This was my journal entry on July 15, 2010.
“… This is my commandment that you love one another that your joy may be full…”
That old Sunday school song echoed in my head as I did my devotional for the day. The passage was on John 15:1-17 and oh how God had spoken.
I was once at a point in life where I figured I was way past caring for anyone. Having been hurt, abandoned and abused by those whom I let in – I just decided, it wasn’t worth it.
Self-protection – as Isaiah puts it – is like a self-made flame in the darkness. Living on my own capabilities (self-sufficiency) made me feel ‘safe’ and ‘untouchable’. But that ‘safety’ was a two-edged sword… I also became ‘inaccessible’ and isolated.
Loneliness gnaws at one’s soul slowly… penetrating through skin, through flesh and finally settles in one’s own bones. Long after the scars have healed, long after the bruises fade – it haunts. If you’re lucky, you learn how to drown it out — making sure you’re ‘pre-occupied’ and ‘moving’. But sooner or later, you find yourself in the folds of its embrace.
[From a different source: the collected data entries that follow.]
Predictions of a model fitted to DFT:

Crystal, Method, Remark, Result
KDyS2(10-11) [R-3m]/MoS2(0001) [R3m] interface, ML-r2SCAN+rVV10 with HSE06 band edges, 4f levels left out, valence-band edge of KDyS2 above that of MoS2 0.0 eV
CdP2(100) [Pna2_1]/CuGaS2(110) [I-42d] interface, ML-r2SCAN+rVV10 with HSE06 band edges, -, valence-band edge of CdP2 above that of CuGaS2 0.1 eV
Pn-3m Cu2O(110) on P63mc AlN(11-20), ML-r2SCAN+rVV10 with HSE06 band edges, -, valence-band edge of Cu2O above that of AlN 1.3 eV
Mg2Sn(111) [Fm-3m]/NaCl(100) [Fm-3m] interface, ML-r2SCAN+rVV10 with HSE06 band edges, -, valence-band edge of Mg2Sn above that of NaCl 5.4 eV
CaF2(110) [Fm-3m]/La2SiO5(10-1) [P2_1/c] interface, ML-r2SCAN+rVV10 with HSE06 band edges, -, valence-band edge of CaF2 above that of La2SiO5 -2.8 eV
CaCN2(01-12) [R-3m]/CaF2(110) [Fm-3m] interface, ML-r2SCAN+rVV10 with HSE06 band edges, -, valence-band edge of CaCN2 above that of CaF2 4.3 eV
"YSF(10-10) [P6_3/mmc]/InP(110) [F-43m] interface, lattice match 2", ML-r2SCAN+rVV10 with HSE06 band edges, -, valence-band edge of YSF above that of InP -1.5 eV
Si(110) [Fd-3m]/CdCN2(11-20) [R-3m] interface, ML-r2SCAN+rVV10 with HSE06 band edges, -, valence-band edge of Si above that of CdCN2 1.7 eV
DyCl3(010) [Cmcm]/WSe2(0001) [P6_3/mmc] interface, ML-r2SCAN+rVV10 with HSE06 band edges, 4f levels left out, valence-band edge of DyCl3 above that of WSe2 -3.4 eV
Bi2Se3(0001) [R-3m]/ZnP2(001) [P4_32_12] interface, ML-r2SCAN+rVV10 with HSE06 band edges, -, valence-band edge of Bi2Se3 above that of ZnP2 -0.4 eV
GeTe(11-20) [R3m]/C(111) [Fd-3m] interface, ML-r2SCAN+rVV10 with HSE06 band edges, -, valence-band edge of GeTe above that of C 1.2 eV
GeSb2Te4(0001) [R-3m]/YVO4(100) [I4_1/amd] interface, ML-r2SCAN+rVV10 with HSE06 band edges, -, valence-band edge of GeSb2Te4 above that of YVO4 3.8 eV
RbErS2(10-11) [R-3m]/BaCl2(001) [Pnma] interface, ML-r2SCAN+rVV10 with HSE06 band edges, 4f levels left out, valence-band edge of RbErS2 above that of BaCl2 1.8 eV
"As2Te3(100) [C2/m]/SiC(111)B [F-43m] interface, lattice match 3", ML-r2SCAN+rVV10 with HSE06 band edges, -, valence-band edge of As2Te3 above that of SiC 1.1 eV
LiCl(100) [Fm-3m]/CaH2(011) [Pnma] interface, ML-r2SCAN+rVV10 with HSE06 band edges, -, valence-band edge of LiCl above that of CaH2 -2.0 eV
"Pnnm CaBr2(010) on Fd-3m MgAl2O4(100), fit 2", ML-r2SCAN+rVV10 with HSE06 band edges, -, valence-band edge of CaBr2 above that of MgAl2O4 1.6 eV
Pnma Zr3N4(100) on I-42d CuGaS2(110), ML-r2SCAN+rVV10 with HSE06 band edges, -, valence-band edge of Zr3N4 above that of CuGaS2 -0.6 eV
"AlF3(10-11) [R-3c]/Si(111) [Fd-3m] interface, lattice match 2", ML-r2SCAN+rVV10 with HSE06 band edges, -, valence-band edge of AlF3 above that of Si -6.9 eV
Pnma Sr2Sn(001) on P42/mnm SnO2(101), ML-r2SCAN+rVV10 with HSE06 band edges, -, valence-band edge of Sr2Sn above that of SnO2 3.3 eV
TmN(100) [Fm-3m]/Bi2MgO6(100) [P4_2/mnm] interface, ML-r2SCAN+rVV10 with HSE06 band edges, 4f levels left out, valence-band edge of TmN above that of Bi2MgO6 1.6 eV
CaMg2As2(0001) [P-3m1]/LiOH(001) [P4/nmm] interface, ML-r2SCAN+rVV10 with HSE06 band edges, -, valence-band edge of CaMg2As2 above that of LiOH 4.6 eV
NaInSe2(10-11) [R-3m]/Ba4Sb2O(101) [I4/mmm] interface, ML-r2SCAN+rVV10 with HSE06 band edges, -, valence-band edge of NaInSe2 above that of Ba4Sb2O -1.8 eV
I4/mmm Ca4As2O(001) on I-42d ZnSnSb2(100), ML-r2SCAN+rVV10 with HSE06 band edges, -, valence-band edge of Ca4As2O above that of ZnSnSb2 -0.8 eV
KBr(100) [Fm-3m]/La2O3(01-11) [P-3m1] interface, ML-r2SCAN+rVV10 with HSE06 band edges, -, valence-band edge of KBr above that of La2O3 -0.7 eV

Time and time again, even though I knew the consequence of keeping away from people – I decided to wade in the shallows – relationship-wise. No one really knew me – so I was never really hurt but I also often wondered whether I was ever truly loved.
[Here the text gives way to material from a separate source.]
compound & symmetry & method & bulk modulus K [GPa] \\
\hline
Ba6Mg2MnHfMo2O18 & Immm & ML-r2SCAN meta-GGA & 143 \\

# ML estimates for real and hypothetical materials (not first-principles results)

When Bi1 Ca3 Sb1 [Pmmn, orthorhombic] (T = 300 K) is calculated with ML-r2SCAN+rVV10, the isotopically pure lattice thermal conductivity is 1.2 W/(m K). When Ge1 Mg1 Na2 Te4 [I$\bar{4}$, tetragonal] is calculated with ML-r2SCAN+rVV10, the mean lattice thermal conductivity with one isotope of each element at 300 K by the Boltzmann equation in r2SCAN is 0.5 W/(m K).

At first you decide to protect yourself from others… Then, you begin to do it unconsciously and finally, you find that you have forgotten how to let anyone in. You have dug your own grave. Written your own epitaph. You can’t help anyone, you can’t even help yourself.
So, instead of acting on your convictions, you abstain; instead of speaking up, you keep quiet.
But I know now… that that is not love.
I’m still scared of people. Afraid that if they see my weaknesses and my failures (who I really am) – they won’t like me as much. I’m afraid of being abandoned, worse, being replaced… because if I don’t ‘do’ – will I have a place to stay?
I now recognize this way of thinking as merely the echoes of the world’s desperate plea.
Jesus had commanded his followers to love and to commune with each other and with Him. To love fiercely and without condition, to love those who are different, to love those who hate us – to love the unlovable. And more importantly to demonstrate that love – to let that love speak for itself. For such is the grace given upon all of us.
“… This is how I know what love is. Though I’m a sinner. Christ laid down his life for me…” – The Vine Band
I feel as if God has given me the conviction and the strength to do what I had never accomplished before.
To dare to love – others… and, little by little, my own self.